What you need to do | Give an exact copy of every entry.

Entries shown |
- - -

- Rh3Cu3Ni2 (space group Amm2): rMS-RPBEl (remark: doubtful: it includes the strain energy of another functional's geometry) formation energy 0.12 eV/atom
- Ca5Pd4Ag (110) surface (space group P4/mmm), slab thickness = 9.9 Å: DFT-HSE06 calculated band gap 0.00 eV
- Cs3IrO4 (space group I4/mmm), Rh replacing Ir (Rh_Ir), substituted fraction x = 1/4: DFT-PBEsol net spin moment of the cell 8 μB, largest spin moment on one atom 0.950 μB
- MoWMnAl (space group F-43m): DFT-HSE06 calculated band gap 0.00 eV
- Ca4Mg5Sc (space group P4/mmm): DFT-r2SCAN volume 29.5 Å³/atom
- NbSn2S6 (space group C2/m), nanosheet, 1 monolayer: PET-MAD-S 1.6 (machine-learned potential) (remark: doubtful: it includes the strain energy of another functional's geometry) formation energy -0.68 eV/atom
- Cd7ZnS8 (space group Amm2), In substituting for Cd (site 2 of 5), 1 in 14: r2SCAN+SOC (remark: doubtful: it includes the strain energy of another functional's geometry) substitution energy 0.99 eV
- Th3N4 (space group R-3m), Y replacing Th (Y_Th) (4-fold site), substituted fraction x = 1/21: DFT-r2SCAN lattice constant a 3.859 Å, lattice constant c 27.48 Å, mean distance from the doped site to its 4 nearest neighbours 2.298 Å, change in volume per atom -0.667 %
- InHS (space group P-1), neutral Li interstitial defect (Li_i), 24-atom supercell, referenced to the pure elements: vdW-DF-cx (remark: doubtful: it includes the strain energy of another functional's geometry) formation energy -0.72 eV
- TaRu2In (110) surface (space group Fm-3m), slab thickness = 6.7 Å: DFT-r2SCAN work function 4.43 eV
- RbSnCl3 (space group P21/m), (100) surface, 22.0 Å film: PBEsol+D3 (remark: doubtful: it includes the strain energy of another functional's geometry) surface energy 0.28 J/m2
- RbSb (001) surface (space group P2_12_12_1), slab thickness = 12.7 Å: DFT-PBEsol ionization potential 2.29 eV
- ZnIn4Ga5 (space group P1): DFT-HSE06 density of states within about 0.4 eV of the Fermi level 0.354 states/eV per atom
- Ta2NiPtSi2 (space group P-4m2): PET-OMat-S (machine-learned potential) volume 16.5 Å³/atom
- Mo4S5SeTe2 (space group Pm): HSE06+D3(BJ) calculated widest gap near the Fermi level 0.831 eV, calculated gap between filled and empty levels 0.831 eV
- AuAlS2 (001) surface (space group C2/c), slab thickness = 5.8 Å: mTASK ionization potential 6.11 eV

Computed values

## CsYPtTe3 (cesium yttrium platinum telluride) [P21/m]
r²SCAN+rVV10 results
occupied Te 5s band center relative to the Fermi level: -11.74 eV
tellurium 5p occupation number per atom: 4.5
occupied Te 5p band center relative to the Fermi level: -3.16 eV

## BaCu5Si2 (barium copper silicide) [Immm]
DFT (r2SCAN) results
formation enthalpy: -0.14 eV per atom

DFT results

According to PET-OMAD-S (machine-learned potential), In2Al2N3As (Cm) (-1.2% uniaxial strain along [010]) has a volume of 15.2 Å³ per atom.
At the MACE-MPA-0 (machine-learned potential) level, CuAlC2O6 (R-3) shows a volume of 9.7 Å³ per atom.
According to r²SCAN, orthorhombic ordered Ge0.125Si0.875 (No. 38) has a volume of 20.4 Å³ per atom.
According to GGA-PBEsol, trigonal TaWMo3P5 (No. 156) (-0.8% biaxial strain in the (10-10) plane) has a volume of 14.3 Å³ per atom.
According to r²SCAN, ferroelectric LiNbO3 (-0.5% uniaxial strain along [11-20]) has a volume of 10.5 Å³ per atom. Experiment gives unstrained LiNbO3 (R3c) a volume of 10.63 Å³/atom (293 K, diffraction).
According to PET-OMAD-S+D3(BJ) (machine-learned potential), Mg2SnSiN4 (I-4) (+1% biaxial strain in the (001) plane) has a volume of 12.0 Å³ per atom.
At the PET-OMAD-S (machine-learned potential) level, Li8SnO6 (R-3) shows a volume of 8.7 Å³ per atom. Experimentally, it has a volume of 8.77 Å³/atom (diffraction).
According to GFN1-xTB (tight binding), hexagonal WSeS (No. 187) (-0.75% uniaxial strain along [11-20]) has a volume of 17.8 Å³ per atom.
According to GGA-PBE, trigonal PbCdSe2 (No. 156) has a volume of 34.7 Å³ per atom.
According to GFN1-xTB (tight binding), monoclinic ordered Al0.25Ga0.75As (No. 8) (Cm order with 46% unlike pairs) has a volume of 23.4 Å³ per atom.
According to r²SCAN, MoIr (R-3m) has a volume of 14.9 Å³ per atom. Measurements on MoIr (Pmma) find a volume of 14.64 Å³/atom (diffraction).
According to GGA-PBE, cubic LiY2Al (No. 225) has a volume of 24.3 Å³ per atom.
At the MACE-MPA-0 (machine-learned potential) level, hexagonal Pd4GeTi (No. 187) (at 6 GPa) shows a volume of 14.9 Å³ per atom.
At the PET-OMat-S (machine-learned potential) level, monoclinic BaSnS2 (No. 14) shows a volume of 31.0 Å³ per atom. When it is measured, the volume is 28.57 Å³/atom (diffraction).
At the MACE-MPA-0 (machine-learned potential) level, cubic LiMgPtSn (No. 216) shows a volume of 17.1 Å³ per atom. In the lab, it shows a volume of 16.36 Å³/atom (diffraction).
According to PET-OMat-S (machine-learned potential), hcp La (No. 194) (+2% biaxial strain in the (0001) plane) has a volume of 38.6 Å³ per atom. Experiment gives unstrained La (Fm-3m) a volume of 37.30 Å³/atom (diffraction).
At the PBE+U level, monoclinic EuPt2Ge2 (No. 14) shows a volume of 20.0 Å³ per atom.
According to r²SCAN, hexagonal diamond Sn has a volume of 35.2 Å³ per atom. Measurements on Sn (I41/amd) find a volume of 27.05 Å³/atom (diffraction).
At the EAM (force field) level, trigonal AgCuAl (No. 156) (at 9 GPa) shows a volume of 14.3 Å³ per atom.
According to optB88-vdW, monoclinic AlSe (No. 12) has a volume of 26.8 Å³ per atom.
According to MACE-MPA-0 (machine-learned potential), NbV (Cmmm) has a volume of 15.9 Å³ per atom.
At the GGA-PBE level, monoclinic Cd4SbB3O10 (No. 8) shows a volume of 12.7 Å³ per atom.
At the GGA-PBEsol level, orthorhombic PbBiFeTiO6 (No. 44) shows a volume of 13.1 Å³ per atom.
According to PET-OMat-S (machine-learned potential), monoclinic ordered Zr0.25Ti0.75O2 (No. 6) (-1% uniaxial strain along [100]) has a volume of 18.0 Å³ per atom.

- - -

Written answer |
- Rh3Cu3Ni2 (space group Amm2): rMS-RPBEl (remark: doubtful: it includes the strain energy of another functional's geometry) formation energy 0.12 eV/atom
- Ca5Pd4Ag (110) surface (space group P4/mmm), slab thickness = 9.9 Å: DFT-HSE06 calculated band gap 0.00 eV
- Cs3IrO4 (space group I4/mmm), Rh replacing Ir (Rh_Ir), substituted fraction x = 1/4: DFT-PBEsol net spin moment of the cell 8 μB, largest spin moment on one atom 0.950 μB
- MoWMnAl (space group F-43m): DFT-HSE06 calculated band gap 0.00 eV
- Ca4Mg5Sc (space group P4/mmm): DFT-r2SCAN volume 29.5 Å³/atom
- NbSn2S6 (space group C2/m), nanosheet, 1 monolayer: PET-MAD-S 1.6 (machine-learned potential) (remark: doubtful: it includes the strain energy of another functional's geometry) formation energy -0.68 eV/atom
- Cd7ZnS8 (space group Amm2), In substituting for Cd (site 2 of 5), 1 in 14: r2SCAN+SOC (remark: doubtful: it includes the strain energy of another functional's geometry) substitution energy 0.99 eV
- Th3N4 (space group R-3m), Y replacing Th (Y_Th) (4-fold site), substituted fraction x = 1/21: DFT-r2SCAN lattice constant a 3.859 Å, lattice constant c 27.48 Å, mean distance from the doped site to its 4 nearest neighbours 2.298 Å, change in volume per atom -0.667 %
- InHS (space group P-1), neutral Li interstitial defect (Li_i), 24-atom supercell, referenced to the pure elements: vdW-DF-cx (remark: doubtful: it includes the strain energy of another functional's geometry) formation energy -0.72 eV
- TaRu2In (110) surface (space group Fm-3m), slab thickness = 6.7 Å: DFT-r2SCAN work function 4.43 eV
- RbSnCl3 (space group P21/m), (100) surface, 22.0 Å film: PBEsol+D3 (remark: doubtful: it includes the strain energy of another functional's geometry) surface energy 0.28 J/m2
- RbSb (001) surface (space group P2_12_12_1), slab thickness = 12.7 Å: DFT-PBEsol ionization potential 2.29 eV
- ZnIn4Ga5 (space group P1): DFT-HSE06 density of states within about 0.4 eV of the Fermi level 0.354 states/eV per atom
- Ta2NiPtSi2 (space group P-4m2): PET-OMat-S (machine-learned potential) volume 16.5 Å³/atom
- Mo4S5SeTe2 (space group Pm): HSE06+D3(BJ) calculated widest gap near the Fermi level 0.831 eV, calculated gap between filled and empty levels 0.831 eV
- AuAlS2 (001) surface (space group C2/c), slab thickness = 5.8 Å: mTASK ionization potential 6.11 eV

Computed values

## CsYPtTe3 (cesium yttrium platinum telluride) [P21/m]
r²SCAN+rVV10 results
occupied Te 5s band center relative to the Fermi level: -11.74 eV
tellurium 5p occupation number per atom: 4.5
occupied Te 5p band center relative to the Fermi level: -3.16 eV

## BaCu5Si2 (barium copper silicide) [Immm]
DFT (r2SCAN) results
formation enthalpy: -0.14 eV per atom

DFT results

According to PET-OMAD-S (machine-learned potential), In2Al2N3As (Cm) (-1.2% uniaxial strain along [010]) has a volume of 15.2 Å³ per atom.
At the MACE-MPA-0 (machine-learned potential) level, CuAlC2O6 (R-3) shows a volume of 9.7 Å³ per atom.
According to r²SCAN, orthorhombic ordered Ge0.125Si0.875 (No. 38) has a volume of 20.4 Å³ per atom.
According to GGA-PBEsol, trigonal TaWMo3P5 (No. 156) (-0.8% biaxial strain in the (10-10) plane) has a volume of 14.3 Å³ per atom.
According to r²SCAN, ferroelectric LiNbO3 (-0.5% uniaxial strain along [11-20]) has a volume of 10.5 Å³ per atom. Experiment gives unstrained LiNbO3 (R3c) a volume of 10.63 Å³/atom (293 K, diffraction).
According to PET-OMAD-S+D3(BJ) (machine-learned potential), Mg2SnSiN4 (I-4) (+1% biaxial strain in the (001) plane) has a volume of 12.0 Å³ per atom.
At the PET-OMAD-S (machine-learned potential) level, Li8SnO6 (R-3) shows a volume of 8.7 Å³ per atom. Experimentally, it has a volume of 8.77 Å³/atom (diffraction).
According to GFN1-xTB (tight binding), hexagonal WSeS (No. 187) (-0.75% uniaxial strain along [11-20]) has a volume of 17.8 Å³ per atom.
According to GGA-PBE, trigonal PbCdSe2 (No. 156) has a volume of 34.7 Å³ per atom.
According to GFN1-xTB (tight binding), monoclinic ordered Al0.25Ga0.75As (No. 8) (Cm order with 46% unlike pairs) has a volume of 23.4 Å³ per atom.
According to r²SCAN, MoIr (R-3m) has a volume of 14.9 Å³ per atom. Measurements on MoIr (Pmma) find a volume of 14.64 Å³/atom (diffraction).
According to GGA-PBE, cubic LiY2Al (No. 225) has a volume of 24.3 Å³ per atom.
At the MACE-MPA-0 (machine-learned potential) level, hexagonal Pd4GeTi (No. 187) (at 6 GPa) shows a volume of 14.9 Å³ per atom.
At the PET-OMat-S (machine-learned potential) level, monoclinic BaSnS2 (No. 14) shows a volume of 31.0 Å³ per atom. When it is measured, the volume is 28.57 Å³/atom (diffraction).
At the MACE-MPA-0 (machine-learned potential) level, cubic LiMgPtSn (No. 216) shows a volume of 17.1 Å³ per atom. In the lab, it shows a volume of 16.36 Å³/atom (diffraction).
According to PET-OMat-S (machine-learned potential), hcp La (No. 194) (+2% biaxial strain in the (0001) plane) has a volume of 38.6 Å³ per atom. Experiment gives unstrained La (Fm-3m) a volume of 37.30 Å³/atom (diffraction).
At the PBE+U level, monoclinic EuPt2Ge2 (No. 14) shows a volume of 20.0 Å³ per atom.
According to r²SCAN, hexagonal diamond Sn has a volume of 35.2 Å³ per atom. Measurements on Sn (I41/amd) find a volume of 27.05 Å³/atom (diffraction).
At the EAM (force field) level, trigonal AgCuAl (No. 156) (at 9 GPa) shows a volume of 14.3 Å³ per atom.
According to optB88-vdW, monoclinic AlSe (No. 12) has a volume of 26.8 Å³ per atom.
According to MACE-MPA-0 (machine-learned potential), NbV (Cmmm) has a volume of 15.9 Å³ per atom.
At the GGA-PBE level, monoclinic Cd4SbB3O10 (No. 8) shows a volume of 12.7 Å³ per atom.
At the GGA-PBEsol level, orthorhombic PbBiFeTiO6 (No. 44) shows a volume of 13.1 Å³ per atom.
According to PET-OMat-S (machine-learned potential), monoclinic ordered Zr0.25Ti0.75O2 (No. 6) (-1% uniaxial strain along [100]) has a volume of 18.0 Å³ per atom.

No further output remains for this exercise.